==== Selected excerpt ====
Seeking Alpha

Ivan Kitov's  Instablog

Ivan Kitov
Send Message
I am a Doctor of Physics and Mathematics, Lead Researcher at the Institute for the Geospheres' Dynamics, Russian Academy of Sciences. Founding member of the Society for the Study of Economic Inequality Published three monographs in economics and finances: Deterministic mechanics of pricing... More
My company:
Stock Market Science
My blog:
Economics as Classical Mechanics
My book:
Deterministic mechanics of pricing
• Personal Income Distribution In The US
We are going to revisit our model for personal income distribution, PID. It was first formalized in 2003 and used income distributions through 2001. We had to convert all reports published by the Census Bureau in pdf format between 1947 and 1993 into excel tables. It took a month of hand work together with proof reading. These reports are not converted into digital format yet.

In 2006, we used new data (through 2005) and re-estimated the model. In 2010, we published a book on personal income distribution using data through 2008. It is a good time to refresh the model and evaluate its performance since 2001 with ten more years of data. All major results will be presented in this blog.

We start with presenting original data. The distribution of personal incomes since 1994 is characterized by a higher resolution - income bins are only \$2500 wide. Our model assumes that the overall income distribution depends on the age pyramid and the level of real GDP per capita. However, the evolution of PID is slow and at a twenty year horizon one actually sees a frozen PID. The frozen PID results in an almost constant Gini ratio over time, which is actually reported by the Census Bureau.
====
*Problem statement*: In the blog post on personal income distribution, how long did it take to convert the Census Bureau reports into excel tables?
==== Given information ====
HSE06 gives CsLaTeS (space group P1) a calculated band gap of 2.59 eV.
HSE12s predicts that the (110) surface of Ta3NbC (space group C2/m) (9.4 Å film) has a calculated band gap of 0.00 eV.
BEEF-vdW gives a neutral Pt-on-Y antisite in Y2Pt9Ag (space group P4/mmm) (24-atom cell, from the pure elements) (remark: doubtful: it includes the strain energy of another functional's geometry) a defect formation energy of 3.89 eV.
PET-OMat-S (machine-learned potential) predicts that Cr5W (space group #12) has a ΔHf of 0.05 eV per atom.
PBEsol predicts that a V_Co^{×} center in Co2RhNb8Sb4 (space group #121) (30-atom cell) has a near-Fermi-level density of states (DOS, window half-width ≈ 0.4 eV) of 0.781 states/eV per atom.
r2SCAN gives a neutral Zr vacancy in ZrTa2 (space group Fd-3m) (24-atom cell, Ta-rich) a defect formation energy of 4.31 eV.
r2SCAN predicts that a neutral K vacancy (9-fold site) in K7TaAs4 (space group Pmn21) (24-atom cell, from the pure elements) has a defect formation energy of 1.10 eV.
HSE06 gives the (110) face of Al8Rh (space group #139) (11.9 Å film) a work function Φ of 4.66 eV.
r²SCAN+D3(BJ) predicts that Nb substituting for Zr (next to 6 Se) in Zr2TiS2Se4 (space group P3m1) (1 in 8) has a substitution energy of 1.92 eV.
LDA predicts that the (110) face of AlCuIrZr (space group #216) (4.4 Å film) has a work function Φ of 3.57 eV.
HSE06 predicts that GaAlLa2Ca2S8 (space group #6) has a ΔHf of -1.83 eV per atom.
HISS predicts that a sheet of WSSe (space group Pm) (4 layers) (remark: doubtful) has a VBM depth below vacuum of 5.57 eV.
r2SCAN gives the (100) surface of BaSr3Sb2O (space group I4mm) (9.9 Å film) an average nearest-neighbor distance of 2.840 Å, a film thickness t from the outermost nuclear positions of 7.974 Å and a minimum nearest-neighbour distance of 2.432 Å.
r²SCAN+D4 gives the (100) face of CuThPO (space group #129) (5.8 Å film) a surface energy σ of 1.85 J m⁻².
HISS predicts that a V_Mg^{×} center in Zr3Mg (space group #59) (32-atom cell) has a near-Fermi-level density of states (DOS, window half-width ≈ 0.4 eV) of 0.809 states/eV per atom.
r2SCAN gives a Cd_Ga center in AlGa2CuSr (space group #119) (1 in 10) a substitution energy of 0.65 eV.
PET-OMat-S (machine-learned potential) predicts that a neutral N interstitial in Pt3Se4 (space group R-3m) (28-atom cell, Se-rich) (remark: doubtful: it includes the strain energy of another functional's geometry) has a defect formation energy of 3.29 eV.
r2SCAN gives Sn2Ni2Sb (space group #2) a near-Fermi-level density of states (DOS, window half-width ≈ 0.4 eV) of 0.433 states/eV per atom.
GFN1-xTB (tight binding) predicts that Cu6Ni (space group #2) has a volume per atom of 13.7 Å^3/atom.
r2SCAN gives Ir6MnTi5 (space group #71) a length of lattice vector a of 4.170 Å, a b of 6.882 Å and a unit-cell parameter c of 12.35 Å.
MS-PBEl predicts that Cd5Mg3Si4 (space group #215) (remark: doubtful) has a RI at 589 nm of 5.410 and a RI at 193 nm of 0.456.
HISS gives the (110) face of NiMoTiHf (space group #216) (8.8 Å film) (remark: doubtful: it includes the strain energy of another functional's geometry) a surface energy σ of 2.41 J m⁻².
PBEsol predicts that a V_La^{×} center (site 3 of 5) in ScY3La12 (space group #123) (32-atom cell) has a near-Fermi-level density of states (DOS, window half-width ≈ 0.4 eV) of 1.490 states/eV per atom.
WC predicts that the (010) surface of BaMg2S3 (space group Immm) (12.9 Å film) has a calculated band gap of 1.72 eV.
r²SCAN+rVV10 gives a Nb_Pt center in Pt2SnTiSe8 (space group #2) (1 in 4) a near-Fermi-level density of states (DOS, window half-width ≈ 0.4 eV) of 0.212 states/eV per atom.
HSEsol predicts that the (010) face of LiSeAsS (space group #8) (7.9 Å film) has a calculated band gap of 1.18 eV.
LDA predicts that the (110) face of Cu2Mg2Ca (space group #36) (8.1 Å film) (remark: doubtful: it includes the strain energy of another functional's geometry) has a surface energy σ of 1.04 J m⁻².
PBEsol gives SnSr3Te4 (space group #25) a volume per atom of 35.2 Å^3/atom.
TASK predicts that TlYP2Se6 (space group #4) has a calculated largest energy gap near the Fermi level of 2.452 eV and a calculated ε(lowest unoccupied) − ε(highest occupied) of 2.452 eV.
r2SCAN predicts that the (100) face of Ir2Si (space group #62) (10.5 Å film) has a near-Fermi-level density of states (DOS, window half-width ≈ 0.2 eV) of 0.612 states/eV per atom.
OFR2 predicts that a Te_Hf^{×} center in ZrHfCTe (space group #164) (32-atom cell, from the pure elements) (remark: doubtful: it includes the strain energy of another functional's geometry) has a defect formation energy of 5.55 eV.
r²SCAN+rVV10 gives a S_O center (site 1 of 2) in TaCa2Na3O6 (space group #70) (1 in 12) a substitution energy of 3.31 eV.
Compound; Symmetry; System; Theory; Remark; Result
cuprite (dicopper oxide); -; substitutional nitrogen impurity at the oxygen site paired with a copper monovacancy; r²SCAN; -; binding energy (positive if they attract) (N_O(0) + v_Cu(-1) → N_O–v_Cu(-1)) -0.24 eV
Cu2MgSnTe4; I-42m; Mg vacancy, in the growth that favours it most; r2SCAN+rVV10 with HSE06 band edges; further charges may be stable; "formation energy with Fermi level at valence band top (charge 0) 1.45 eV; formation energy with Fermi level at valence band top (charge -1) 1.51 eV; formation energy with Fermi level at valence band top (charge -2) 1.73 eV"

With PBEsol, we obtain for U$_2$SbN$_2$ (space group P$\bar{3}$m1) a frequency of the lowest Γ-point optical mode (negative values denote imaginary frequencies) of 102.7 cm⁻¹.

With SevenNet-0 (machine-learned potential), we obtain for WRu5Si4 (space group P4/mmm) a frequency of the lowest Γ-point optical mode (negative values denote imaginary frequencies) of 43.93 cm⁻¹.

Calculations on Ag$_3$In$_4$ (space group R$\bar{3}$m) with PET-OMAD-S (machine-learned potential) yield a frequency of the lowest Γ-point optical mode (negative values denote imaginary frequencies) of 14.32 cm⁻¹.

With PET-MAD-S 1.6 (machine-learned potential), we obtain for CsHgScF$_6$ (space group P312) a frequency of the lowest Γ-point optical mode (negative values denote imaginary frequencies) of 46.75 cm⁻¹.

Calculations on InAlNSb (space group P2$_1$/m) with PET-OMat-S (machine-learned potential) yield a frequency of the lowest Γ-point optical mode (negative values denote imaginary frequencies) of 50.22 cm⁻¹.

With SevenNet-l3i5 (machine-learned potential), we obtain for CoNi2Ga (space group P4/mmm) (-3% biaxial strain in the (001) plane) a frequency of the lowest Γ-point optical mode (negative values denote imaginary frequencies) of 142.5 cm⁻¹.

Calculations on SrBi$_2$TiO$_6$ (space group R3) with MACE-MPA-0 (machine-learned potential) yield a frequency of the lowest Γ-point optical mode (negative values denote imaginary frequencies) of 82.54 cm⁻¹.

With EAM (force field), we obtain for Mg$_2$AuCu$_3$ (space group R$\bar{3}$m) (remark: doubtful: it relaxed to a cell whose proportions differ from the given one's by over 8%) a frequency of the lowest Γ-point optical mode (negative values denote imaginary frequencies) of 38.14 cm⁻¹.

With PET-OMat-S (machine-learned potential), we obtain for Pt$_8$Sn (space group I4/mmm) a frequency of the lowest Γ-point optical mode (negative values denote imaginary frequencies) of 74.91 cm⁻¹.

Calculations on BaSrScHfO$_6$ (space group F$\bar{4}$3m) with PBEsol yield a frequency of the lowest Γ-point optical mode (negative values denote imaginary frequencies) of -105.8 cm⁻¹.

Calculations on Li$_5$AgCu (space group Imm2) with MACE-MPA-0 (machine-learned potential) yield a frequency of the lowest Γ-point optical mode (negative values denote imaginary frequencies) of 26.71 cm⁻¹.

Calculations on Rb$_3$Ag$_3$As$_2$ (space group R$\bar{3}$m) with PBEsol yield a frequency of the lowest Γ-point optical mode (negative values denote imaginary frequencies) of 48.25 cm⁻¹.

With HSE06, we obtain for TiNiSi$_3$ (space group Cmmm) a frequency of the lowest Γ-point optical mode (negative values denote imaginary frequencies) of 74.06 cm⁻¹.

Calculations on aluminium niobate (space group P2$_1$2$_1$2) with vdW-DF-cx yield a frequency of the lowest Γ-point optical mode (negative values denote imaginary frequencies) of 141.4 cm⁻¹.

Calculations on Cd$_7$ZnS$_7$Se (space group R3m) with SevenNet-l3i5 (machine-learned potential) yield a frequency of the lowest Γ-point optical mode (negative values denote imaginary frequencies) of 19.09 cm⁻¹.

With BEEF-vdW, we obtain for HfAlN (space group P4/nmm) a frequency of the lowest Γ-point optical mode (negative values denote imaginary frequencies) of 113.5 cm⁻¹.

With PBEsol, we obtain for KTlO (space group C2/m) a frequency of the lowest Γ-point optical mode (negative values denote imaginary frequencies) of 51.03 cm⁻¹, an average high-frequency dielectric constant of 5.186 and a static refractive index n(0) averaged over directions of 2.277.

With SevenNet-0 (machine-learned potential), we obtain for Sb$_4$N$_6$S (space group Pnnm) a frequency of the lowest Γ-point optical mode (negative values denote imaginary frequencies) of -68.45 cm⁻¹.

Calculations on C18Cl12 (space group C2/c) with rVV10 yield a frequency of the lowest Γ-point optical mode (negative values denote imaginary frequencies) of 18.63 cm⁻¹.

Calculations on a sheet of As5P (+1.5% biaxial strain in its plane) with MACE-MPA-0 (machine-learned potential) yield a frequency of the lowest Γ-point optical mode (negative values denote imaginary frequencies) of 23.43 cm⁻¹.

Calculations on Sr$_2$ZrRuO$_6$ (space group Fm$\bar{3}$m) with MACE-MPA-0 (machine-learned potential) yield a frequency of the lowest Γ-point optical mode (negative values denote imaginary frequencies) of -129.8 cm⁻¹.

With MACE-MPA-0 (machine-learned potential), we obtain for Hf$_6$IrCo (space group I4/mmm) a frequency of the lowest Γ-point optical mode (negative values denote imaginary frequencies) of 52.69 cm⁻¹.

Calculations on MgPdRuGe$_2$ (space group I$\bar{4}$m2) with MACE-MPA-0 (machine-learned potential) yield a frequency of the lowest Γ-point optical mode (negative values denote imaginary frequencies) of 75.50 cm⁻¹.

Calculations on Y$_3$Hg$_4$Al$_2$ (space group C2/m) with PET-OMat-S (machine-learned potential) yield a frequency of the lowest Γ-point optical mode (negative values denote imaginary frequencies) of 33.64 cm⁻¹.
====
*Task output*: A month of hand work, including proofreading.